▶ **WORK REQUIRED**: The text below on the MAPA English NER model has a section that runs from the heading "Model Description" to the heading "Hierarchical NER". List, in order, all the labels in that section that are followed by a colon, leaving out their values.

▶ **TEXT SEGMENT**:

►

MAPA English NER Model (Administrative Domain)
This model is part of the MAPA (Multilingual Anonymisation for Public Administrations) toolkit, developed by Pangeanic and funded by the European Union through the Connecting Europe Facility (CEF) programme.
It performs hierarchical Named Entity Recognition (NER) for the detection of personally identifiable information (PII) in English administrative text, with the goal of supporting anonymisation workflows in public administrations.
Model Description
- Developed by: Pangeanic, as part of the MAPA EU Project
- Base model:
google-bert/bert-base-multilingual-cased(mBERT cased) - Architecture:
EnhancedTwoFlatLevelsSequenceLabellingModel— a custom BERT-based architecture with two parallel classification heads - Language: English (en)
- Domain: Administrative
- Training data: English administrative documents
- License: Apache 2.0
Hierarchical NER
The model performs token classification at two levels simultaneously:
- Level 1 (coarse-grained): 19 entity categories (e.g.

◄

▶ **DATASET EXCERPT**:

►

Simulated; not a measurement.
{"formula": "Ca2BiF", "space_group": "P2_1/c", "property": "point defect", "of": {"defect": "F vacancy"}, "method": {"name": "r²SCAN+rVV10 supercell at one k-point, searched from several starting structures in PBEsol, corrected for its size, and set against HSE06's band edges", "program": "VASP 6.6.1, with our DFT code for the band edges and the permittivity, and pydefect 0.10.1 for the correction", "known_error": "Seven anion vacancies' levels were 0.6 eV from measured ones on average; formation energies were 0.5 eV off for Schottky and Frenkel pairs, nearly all in halides, and a like calculation of neutral oxygen vacancies was 0.8 eV off."}, "notes": ["Charges from +1 to −1 were calculated, in a supercell of 48 atoms whose images lie 9.7 Å apart. There, at one mean-value k-point, away from Γ, VASP relaxed six defect structures with PBEsol, and then, with r²SCAN+rVV10, the best at each charge that the defect held. A relaxation stops, often at its first step in the second functional, once it is predicted to gain under 4 meV more in the first or 8 meV in the second, and that gain is counted. One that runs out of steps may have up to 50 meV left. The size correction (after Kumagai and Oba) uses a static permittivity of 13 to 29 by axis.", "F₂ is taken as no richer than at 1000 K and 1 bar, and all else is at 0 K.", "The remaining notes are on the crystal's structure and ground state.", "Without spin–orbit coupling, the gap in r²SCAN+rVV10 of a compound of Pb, Bi or Po can be far wider than the real one, as it is in PbTe and Bi₂Te₃.", "With spin–orbit coupling a gap in r²SCAN+rVV10 is usually too narrow, so it needn't be nearer the real one than the gap without."], "structure": {"cell": {"a": 9.001, "b": 6.67, "c": 7.064, "beta": 101.91}, "sites": [["Ca", "4e", 0.0428, 0.2398, 0.3807], ["Ca", "4e", 0.3574, 0.5064, 0.2185], ["Bi", "4e", 0.2821, 0.5113, 0.688], ["F", "4e", 0.0993, 0.0449, 0.6561]], "relaxed_in": "r²SCAN+rVV10", "starting_structure": "a calculated one from the Alexandria database"}, "values": {"host_band_gap_eV": 1.56, "stable_charges": [1, 0], "transition_levels": [{"charges": "+1/0", "above_valence_band_eV": 0.51, "below_conduction_band_eV": 1.05}], "formation_energy_with_fermi_level_at_valence_band_top_eV": {"+1": 0.03, "0": 0.54, "-1": 2.15}, "formation_energy_with_fermi_level_in_mid_gap_eV": 0.54, "growth_for_these_energies": {"favours_the_defect": "most", "chemical_potentials_from_elements_at_0_K_eV": {"F": -6.18}, "in_equilibrium_with": ["the phases into which the crystal would decompose, in its place", "solid Ca₅Bi₃F (structure by analogy)", "solid Ca₅Bi₃ from the Materials Project"]}, "opposite_growth": {"chemical_potentials_from_elements_at_0_K_eV": {"F": -5.73}, "in_equilibrium_with": ["the phases into which the crystal would decompose, in its place", "solid CaF₂ from the Materials Project", "solid Ca₅Bi₃F (structure by analogy)", "solid Ca₃BiF₄ from our own calculations"], "adds_to_formation_energy_eV": 0.45}, "unpaired_electrons": {"+1": 0, "0": 1}, "capture_of_a_carrier": {"charge_before": 1, "captures": "electron", "zero_phonon_line_eV": 1.05, "relaxation_energy_eV": 0.44, "mean_phonon_energy_meV": 24, "huang_rhys_factor": 18.4, "classical_barrier_to_nonradiative_capture_eV": 0.21, "emission_peak_if_radiative_eV": 0.61, "emission_width_at_300_K_eV": 0.37}}, "ground_state": {"method": "r²SCAN+rVV10", "program": "our DFT code", "energy_above_hull_meV_per_atom": 18, "magnetic_order": "none"}, "notes_on_the_results": {"notes": ["Aligned by the mean electrostatic potential, HSE06's valence-band top lies 0.11 eV below r²SCAN+rVV10's, and its conduction-band bottom level with r²SCAN+rVV10's, whose gap is 1.45 eV with the supercell's settings. These values leave out spin–orbit coupling, which narrows the ground state's gap by 0.42 eV. Unless it is said below, a deep level stays put while those edges move, so its depth changes by that edge's shift.", "No negative state was found to be stable in the gap (though the crossing (0/−1) lies only 0.04 eV inside the conduction band).", "At a charge of +1, its 4 nearest Ca (at first 2.27 to 2.31 Å away) move about 0.15 Å outwards, and its nearest F (at first 2.61 Å away) moves about 0.2 Å inwards. At a charge of 0, with one unpaired electron and 69% of the atoms' spin on four Ca, its 4 nearest Ca (at first 2.27 to 2.31 Å away) move by under 0.05 Å on average, and its nearest F (at first 2.61 Å away) moves about 0.05 Å inwards.", "These energies put the crystal 18 meV per atom above its competing phases of other formulas, which is within the functional's error, so it is taken as level with them, which narrows the chemical potentials' range or fixes them.", "At a charge of +1 the defect can capture an electron from the conduction-band bottom, which frees 1.05 eV. The atoms then move, by 3.7 amu^½ Å in mass-weighted distance, and give 0.44 eV to phonons, so the emission peaks at 0.61 eV. Of that relaxation, 0.14 eV is the correction for the cell's size, mostly for the ions' polarisation beyond it. The motion and its forces are only those within the cell. By the forces that set off that motion, the phonons' mean energy is 24 meV, and so the Huang–Rhys factor is 18. That makes the band 0.24 eV wide at half its height in the cold, and 0.37 eV at 300 K. The two states' parabolas cross 0.21 eV up, which is the classical barrier to capture without light. Any error in HSE06's gap passes into these energies. Stiff modes rule the phonons' mean energy, so the Huang–Rhys factor is a lower bound. In our tests in GaN, this method's emission peaks were 0.15 to 0.9 eV too low."]}, "run_times": {"this_property": ["Our DFT code, r²SCAN single point (16 atoms, 24 k-points): 14 s on 4 vCPUs (AMD EPYC).", "Our DFT code, r²SCAN single point (16 atoms, 90 k-points): 11 s on 16 vCPUs (AMD EPYC).", "Our DFT code, r²SCAN single point with band energies (16 atoms, 24 k-points, bands at 74 k-points): 17 s on 16 vCPUs (AMD EPYC).", "Our DFT code, r²SCAN single point with band energies, 3 runs (16 atoms): from 17 s (24 k-points, bands at 10 k-points) to 24 s (24 k-points, bands at 22 k-points) on 4 vCPUs (AMD EPYC), summing to 62 s.", "Our DFT code, HSE06 single point with band energies (16 atoms, 40 k-points, bands at 2 k-points): 2.1 min on 32 vCPUs (AMD EPYC).", "Our DFT code, r²SCAN DFPT Γ-point phonons, permittivity and Born charges with their ground state (16 atoms, 36 k-points, 100-point k-mesh for the density and further k-points of its own for the field's response): 2.0 min on 16 vCPUs (AMD EPYC).", "pydefect, finite-size charge corrections, 6 runs: 2 to 3 s each on 4 vCPUs, summing to 13 s.", "Its runs, timed or not, include those on the perfect crystal, and any on an element, but not those behind its hull of competing phases."]}}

◄

▶ **FINISHED TASK**:
- Developed by
- Base model
- Architecture
- Language
- Domain
- Training data
- License